## TASK DESCRIPTION:
Below are several entries. Transcribe exactly those lines that fall from the one with "r2SCAN meta-GGA predicts that Ti₂Mn₂Ir₂ZnAl" through the one with "r2SCAN meta-GGA predicts that Sc₂MgIr", end lines included.
──────── PROVIDED RECORDS ────────
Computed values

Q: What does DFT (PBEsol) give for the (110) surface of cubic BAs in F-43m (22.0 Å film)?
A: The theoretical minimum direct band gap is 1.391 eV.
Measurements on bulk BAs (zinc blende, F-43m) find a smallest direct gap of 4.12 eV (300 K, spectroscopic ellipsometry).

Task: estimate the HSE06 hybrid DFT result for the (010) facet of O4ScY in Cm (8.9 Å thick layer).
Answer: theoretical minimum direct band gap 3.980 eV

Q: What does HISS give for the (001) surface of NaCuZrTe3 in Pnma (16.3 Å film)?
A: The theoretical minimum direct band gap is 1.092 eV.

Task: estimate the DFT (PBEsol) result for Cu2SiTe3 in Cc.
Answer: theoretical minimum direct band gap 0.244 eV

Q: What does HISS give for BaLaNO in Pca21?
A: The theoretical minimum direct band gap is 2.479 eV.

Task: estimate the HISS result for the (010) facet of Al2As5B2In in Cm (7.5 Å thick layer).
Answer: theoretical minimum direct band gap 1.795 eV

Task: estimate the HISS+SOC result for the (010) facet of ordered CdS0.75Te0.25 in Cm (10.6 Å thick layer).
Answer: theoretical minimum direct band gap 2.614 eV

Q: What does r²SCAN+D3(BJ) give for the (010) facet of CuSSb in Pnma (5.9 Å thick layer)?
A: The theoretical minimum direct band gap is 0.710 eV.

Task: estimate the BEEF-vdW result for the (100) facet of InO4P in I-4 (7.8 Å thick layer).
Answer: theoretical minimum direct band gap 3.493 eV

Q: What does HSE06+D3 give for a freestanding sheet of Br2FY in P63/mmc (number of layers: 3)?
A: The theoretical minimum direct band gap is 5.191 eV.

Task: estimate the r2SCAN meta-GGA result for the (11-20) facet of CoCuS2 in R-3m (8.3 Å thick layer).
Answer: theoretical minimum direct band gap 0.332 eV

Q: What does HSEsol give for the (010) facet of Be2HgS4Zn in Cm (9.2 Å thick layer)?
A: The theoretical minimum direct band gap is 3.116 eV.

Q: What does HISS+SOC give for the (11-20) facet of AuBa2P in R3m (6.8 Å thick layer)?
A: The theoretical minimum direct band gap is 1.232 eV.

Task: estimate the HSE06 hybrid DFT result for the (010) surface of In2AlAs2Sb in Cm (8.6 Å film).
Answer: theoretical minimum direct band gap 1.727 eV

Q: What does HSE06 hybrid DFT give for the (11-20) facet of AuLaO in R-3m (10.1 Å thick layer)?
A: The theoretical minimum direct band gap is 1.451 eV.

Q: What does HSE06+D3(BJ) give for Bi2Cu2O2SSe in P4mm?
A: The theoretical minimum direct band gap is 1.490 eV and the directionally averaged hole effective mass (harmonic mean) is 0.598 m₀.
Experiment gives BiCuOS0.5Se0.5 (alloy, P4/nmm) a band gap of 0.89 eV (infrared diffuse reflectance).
────────
──────── PROVIDED RECORDS ────────
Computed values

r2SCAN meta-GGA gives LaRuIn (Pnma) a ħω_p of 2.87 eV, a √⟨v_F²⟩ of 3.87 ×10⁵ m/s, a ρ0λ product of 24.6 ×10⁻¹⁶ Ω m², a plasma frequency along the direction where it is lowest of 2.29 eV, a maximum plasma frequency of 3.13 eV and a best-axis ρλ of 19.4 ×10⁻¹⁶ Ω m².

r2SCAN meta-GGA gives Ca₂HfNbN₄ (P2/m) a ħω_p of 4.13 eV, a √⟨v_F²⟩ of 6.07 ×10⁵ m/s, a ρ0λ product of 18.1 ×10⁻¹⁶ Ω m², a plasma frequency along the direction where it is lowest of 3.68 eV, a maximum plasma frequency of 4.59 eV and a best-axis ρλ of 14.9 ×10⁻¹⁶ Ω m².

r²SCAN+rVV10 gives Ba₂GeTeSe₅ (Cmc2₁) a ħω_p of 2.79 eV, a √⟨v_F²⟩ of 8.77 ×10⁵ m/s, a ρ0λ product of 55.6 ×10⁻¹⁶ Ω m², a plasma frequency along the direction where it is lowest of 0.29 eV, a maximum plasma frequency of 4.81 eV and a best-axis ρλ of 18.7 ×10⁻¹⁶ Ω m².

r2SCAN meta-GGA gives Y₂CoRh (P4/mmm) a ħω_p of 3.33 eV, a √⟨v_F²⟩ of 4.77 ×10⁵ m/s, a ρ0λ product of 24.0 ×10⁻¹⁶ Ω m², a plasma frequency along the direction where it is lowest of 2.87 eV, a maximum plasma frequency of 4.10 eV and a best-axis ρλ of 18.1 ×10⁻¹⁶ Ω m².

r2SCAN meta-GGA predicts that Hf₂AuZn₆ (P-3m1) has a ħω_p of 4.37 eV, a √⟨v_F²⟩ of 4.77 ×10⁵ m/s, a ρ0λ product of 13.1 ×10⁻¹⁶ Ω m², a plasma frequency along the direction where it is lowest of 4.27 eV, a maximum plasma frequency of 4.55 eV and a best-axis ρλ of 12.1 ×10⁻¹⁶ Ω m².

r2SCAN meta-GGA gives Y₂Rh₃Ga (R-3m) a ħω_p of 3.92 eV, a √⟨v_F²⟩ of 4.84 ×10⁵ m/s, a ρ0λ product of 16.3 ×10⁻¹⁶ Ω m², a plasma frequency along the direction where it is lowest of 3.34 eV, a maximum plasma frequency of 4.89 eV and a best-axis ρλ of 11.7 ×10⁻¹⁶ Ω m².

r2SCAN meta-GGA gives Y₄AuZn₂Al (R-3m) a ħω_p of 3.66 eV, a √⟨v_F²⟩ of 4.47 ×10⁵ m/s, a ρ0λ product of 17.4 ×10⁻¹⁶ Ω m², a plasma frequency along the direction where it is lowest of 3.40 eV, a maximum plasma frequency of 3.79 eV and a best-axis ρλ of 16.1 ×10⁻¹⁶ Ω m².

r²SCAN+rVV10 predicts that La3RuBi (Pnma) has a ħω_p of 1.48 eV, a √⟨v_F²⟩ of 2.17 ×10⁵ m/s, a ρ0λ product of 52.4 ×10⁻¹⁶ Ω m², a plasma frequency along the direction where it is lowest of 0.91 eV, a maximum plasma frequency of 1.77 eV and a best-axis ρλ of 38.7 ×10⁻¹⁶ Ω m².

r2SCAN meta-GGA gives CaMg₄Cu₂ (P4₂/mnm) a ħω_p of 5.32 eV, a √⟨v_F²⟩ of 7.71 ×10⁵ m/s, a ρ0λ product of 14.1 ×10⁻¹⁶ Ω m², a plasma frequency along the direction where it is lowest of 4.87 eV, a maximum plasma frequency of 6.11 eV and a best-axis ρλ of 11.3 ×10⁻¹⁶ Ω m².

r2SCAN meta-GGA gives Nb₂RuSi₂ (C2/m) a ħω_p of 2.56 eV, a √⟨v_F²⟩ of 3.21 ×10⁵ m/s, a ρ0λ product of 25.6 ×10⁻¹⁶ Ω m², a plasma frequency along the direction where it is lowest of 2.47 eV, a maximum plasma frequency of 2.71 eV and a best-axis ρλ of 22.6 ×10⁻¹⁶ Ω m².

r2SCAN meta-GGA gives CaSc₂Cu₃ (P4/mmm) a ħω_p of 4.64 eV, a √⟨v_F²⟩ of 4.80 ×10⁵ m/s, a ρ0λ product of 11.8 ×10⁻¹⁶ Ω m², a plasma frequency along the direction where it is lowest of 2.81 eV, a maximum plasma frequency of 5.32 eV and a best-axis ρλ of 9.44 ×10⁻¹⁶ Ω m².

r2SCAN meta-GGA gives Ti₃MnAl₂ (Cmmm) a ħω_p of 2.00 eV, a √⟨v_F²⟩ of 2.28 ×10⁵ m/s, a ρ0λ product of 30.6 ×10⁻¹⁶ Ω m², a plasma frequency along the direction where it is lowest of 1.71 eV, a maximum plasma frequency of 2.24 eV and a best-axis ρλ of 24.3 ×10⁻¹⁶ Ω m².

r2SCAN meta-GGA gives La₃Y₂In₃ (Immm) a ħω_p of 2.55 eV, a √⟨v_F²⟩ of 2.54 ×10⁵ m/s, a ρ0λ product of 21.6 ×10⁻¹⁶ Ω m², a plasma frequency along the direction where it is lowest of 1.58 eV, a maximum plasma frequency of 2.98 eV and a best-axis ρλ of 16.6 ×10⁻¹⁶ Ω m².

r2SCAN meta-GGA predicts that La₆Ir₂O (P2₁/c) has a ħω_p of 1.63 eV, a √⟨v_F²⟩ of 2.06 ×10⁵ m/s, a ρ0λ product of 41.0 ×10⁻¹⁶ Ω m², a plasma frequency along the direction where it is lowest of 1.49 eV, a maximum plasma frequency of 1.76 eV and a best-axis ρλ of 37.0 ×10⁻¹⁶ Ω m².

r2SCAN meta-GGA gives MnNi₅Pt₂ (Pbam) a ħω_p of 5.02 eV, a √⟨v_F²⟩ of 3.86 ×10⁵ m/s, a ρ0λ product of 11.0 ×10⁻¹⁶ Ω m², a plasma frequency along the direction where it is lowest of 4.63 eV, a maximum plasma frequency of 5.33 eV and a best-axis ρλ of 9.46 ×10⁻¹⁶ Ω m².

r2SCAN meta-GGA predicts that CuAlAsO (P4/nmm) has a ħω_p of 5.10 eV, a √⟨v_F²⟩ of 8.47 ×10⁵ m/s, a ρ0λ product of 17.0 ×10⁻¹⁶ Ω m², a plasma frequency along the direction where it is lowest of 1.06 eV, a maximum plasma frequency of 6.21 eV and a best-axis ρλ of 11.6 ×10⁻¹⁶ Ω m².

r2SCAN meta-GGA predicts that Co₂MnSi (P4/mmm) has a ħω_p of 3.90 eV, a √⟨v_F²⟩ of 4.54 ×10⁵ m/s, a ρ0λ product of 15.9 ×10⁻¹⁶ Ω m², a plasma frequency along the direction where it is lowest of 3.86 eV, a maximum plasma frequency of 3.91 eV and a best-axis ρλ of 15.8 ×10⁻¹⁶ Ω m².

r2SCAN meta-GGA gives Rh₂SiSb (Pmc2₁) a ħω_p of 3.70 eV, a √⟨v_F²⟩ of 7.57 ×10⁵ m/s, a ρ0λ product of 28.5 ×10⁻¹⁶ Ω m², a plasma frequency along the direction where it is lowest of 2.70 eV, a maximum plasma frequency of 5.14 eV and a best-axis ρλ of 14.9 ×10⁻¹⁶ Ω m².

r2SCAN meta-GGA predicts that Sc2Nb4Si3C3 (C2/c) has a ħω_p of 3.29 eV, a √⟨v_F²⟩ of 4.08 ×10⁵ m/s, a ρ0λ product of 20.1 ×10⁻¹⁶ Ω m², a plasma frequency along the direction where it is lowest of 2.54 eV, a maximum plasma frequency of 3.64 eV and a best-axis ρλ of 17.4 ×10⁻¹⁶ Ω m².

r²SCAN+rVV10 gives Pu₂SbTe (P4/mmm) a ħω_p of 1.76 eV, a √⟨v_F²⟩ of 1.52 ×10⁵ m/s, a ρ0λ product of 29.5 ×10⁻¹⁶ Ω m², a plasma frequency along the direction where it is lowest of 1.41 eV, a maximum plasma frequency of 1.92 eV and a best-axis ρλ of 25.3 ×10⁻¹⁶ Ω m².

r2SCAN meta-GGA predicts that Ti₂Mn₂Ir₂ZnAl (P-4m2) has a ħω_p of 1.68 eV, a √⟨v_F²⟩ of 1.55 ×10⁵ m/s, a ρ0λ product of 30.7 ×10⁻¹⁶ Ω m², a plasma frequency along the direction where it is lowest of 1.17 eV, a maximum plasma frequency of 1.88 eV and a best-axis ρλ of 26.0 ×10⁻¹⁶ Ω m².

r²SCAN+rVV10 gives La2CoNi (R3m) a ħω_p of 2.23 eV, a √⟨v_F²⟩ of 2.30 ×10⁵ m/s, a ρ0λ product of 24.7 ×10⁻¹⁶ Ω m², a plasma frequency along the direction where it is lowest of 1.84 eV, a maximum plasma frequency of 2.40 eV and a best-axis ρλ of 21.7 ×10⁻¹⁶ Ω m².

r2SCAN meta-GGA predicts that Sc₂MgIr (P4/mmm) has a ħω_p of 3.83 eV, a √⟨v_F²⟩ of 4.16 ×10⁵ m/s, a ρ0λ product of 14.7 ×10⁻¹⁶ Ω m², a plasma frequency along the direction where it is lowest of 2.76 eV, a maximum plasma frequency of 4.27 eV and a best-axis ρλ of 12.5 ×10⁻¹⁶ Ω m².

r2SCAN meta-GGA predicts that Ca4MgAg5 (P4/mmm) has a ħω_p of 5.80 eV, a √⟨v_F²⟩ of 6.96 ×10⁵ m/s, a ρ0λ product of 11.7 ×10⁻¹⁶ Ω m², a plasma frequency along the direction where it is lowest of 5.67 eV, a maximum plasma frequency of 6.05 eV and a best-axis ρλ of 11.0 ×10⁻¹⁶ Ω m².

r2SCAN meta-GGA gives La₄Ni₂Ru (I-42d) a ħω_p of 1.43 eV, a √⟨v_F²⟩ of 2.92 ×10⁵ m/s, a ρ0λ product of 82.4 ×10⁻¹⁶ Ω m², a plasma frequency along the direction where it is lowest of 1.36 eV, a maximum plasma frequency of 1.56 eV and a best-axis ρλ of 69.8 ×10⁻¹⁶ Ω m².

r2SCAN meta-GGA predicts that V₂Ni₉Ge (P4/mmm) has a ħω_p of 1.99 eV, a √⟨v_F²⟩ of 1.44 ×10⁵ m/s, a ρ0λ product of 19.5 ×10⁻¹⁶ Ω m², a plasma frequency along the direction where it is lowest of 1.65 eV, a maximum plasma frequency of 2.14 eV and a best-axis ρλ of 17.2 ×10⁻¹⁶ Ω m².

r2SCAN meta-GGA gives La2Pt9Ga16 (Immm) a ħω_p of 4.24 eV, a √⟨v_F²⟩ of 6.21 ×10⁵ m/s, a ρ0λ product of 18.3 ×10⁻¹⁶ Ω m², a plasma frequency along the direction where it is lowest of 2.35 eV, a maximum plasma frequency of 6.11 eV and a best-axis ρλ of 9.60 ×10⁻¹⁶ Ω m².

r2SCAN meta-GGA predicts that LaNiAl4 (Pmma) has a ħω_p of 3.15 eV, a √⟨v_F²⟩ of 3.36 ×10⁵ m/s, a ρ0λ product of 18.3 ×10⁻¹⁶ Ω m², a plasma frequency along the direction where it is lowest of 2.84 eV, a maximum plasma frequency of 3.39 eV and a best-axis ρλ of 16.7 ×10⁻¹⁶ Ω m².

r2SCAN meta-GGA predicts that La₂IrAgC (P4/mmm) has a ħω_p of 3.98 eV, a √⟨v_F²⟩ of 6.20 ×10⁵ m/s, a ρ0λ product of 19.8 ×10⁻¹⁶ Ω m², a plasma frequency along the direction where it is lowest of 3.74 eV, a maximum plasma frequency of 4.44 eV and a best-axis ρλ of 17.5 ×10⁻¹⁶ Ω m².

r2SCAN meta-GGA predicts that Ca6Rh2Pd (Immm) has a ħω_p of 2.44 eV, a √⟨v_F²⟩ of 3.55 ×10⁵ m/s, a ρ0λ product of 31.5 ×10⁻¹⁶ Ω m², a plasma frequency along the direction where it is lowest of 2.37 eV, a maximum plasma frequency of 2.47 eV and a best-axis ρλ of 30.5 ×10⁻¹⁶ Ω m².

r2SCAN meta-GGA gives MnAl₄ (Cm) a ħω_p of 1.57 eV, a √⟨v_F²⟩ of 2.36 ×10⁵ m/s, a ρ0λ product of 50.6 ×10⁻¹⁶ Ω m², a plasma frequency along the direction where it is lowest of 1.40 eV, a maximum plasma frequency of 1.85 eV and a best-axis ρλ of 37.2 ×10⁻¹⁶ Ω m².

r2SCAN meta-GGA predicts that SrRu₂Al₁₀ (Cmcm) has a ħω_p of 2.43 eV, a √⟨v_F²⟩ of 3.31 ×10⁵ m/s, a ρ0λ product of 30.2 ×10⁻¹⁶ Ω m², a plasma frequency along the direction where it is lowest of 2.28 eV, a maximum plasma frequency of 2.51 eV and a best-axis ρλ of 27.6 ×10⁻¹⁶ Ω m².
────────
## SOLUTION FOR THIS TASK:
r2SCAN meta-GGA predicts that Ti₂Mn₂Ir₂ZnAl (P-4m2) has a ħω_p of 1.68 eV, a √⟨v_F²⟩ of 1.55 ×10⁵ m/s, a ρ0λ product of 30.7 ×10⁻¹⁶ Ω m², a plasma frequency along the direction where it is lowest of 1.17 eV, a maximum plasma frequency of 1.88 eV and a best-axis ρλ of 26.0 ×10⁻¹⁶ Ω m².

r²SCAN+rVV10 gives La2CoNi (R3m) a ħω_p of 2.23 eV, a √⟨v_F²⟩ of 2.30 ×10⁵ m/s, a ρ0λ product of 24.7 ×10⁻¹⁶ Ω m², a plasma frequency along the direction where it is lowest of 1.84 eV, a maximum plasma frequency of 2.40 eV and a best-axis ρλ of 21.7 ×10⁻¹⁶ Ω m².

r2SCAN meta-GGA predicts that Sc₂MgIr (P4/mmm) has a ħω_p of 3.83 eV, a √⟨v_F²⟩ of 4.16 ×10⁵ m/s, a ρ0λ product of 14.7 ×10⁻¹⁶ Ω m², a plasma frequency along the direction where it is lowest of 2.76 eV, a maximum plasma frequency of 4.27 eV and a best-axis ρλ of 12.5 ×10⁻¹⁶ Ω m².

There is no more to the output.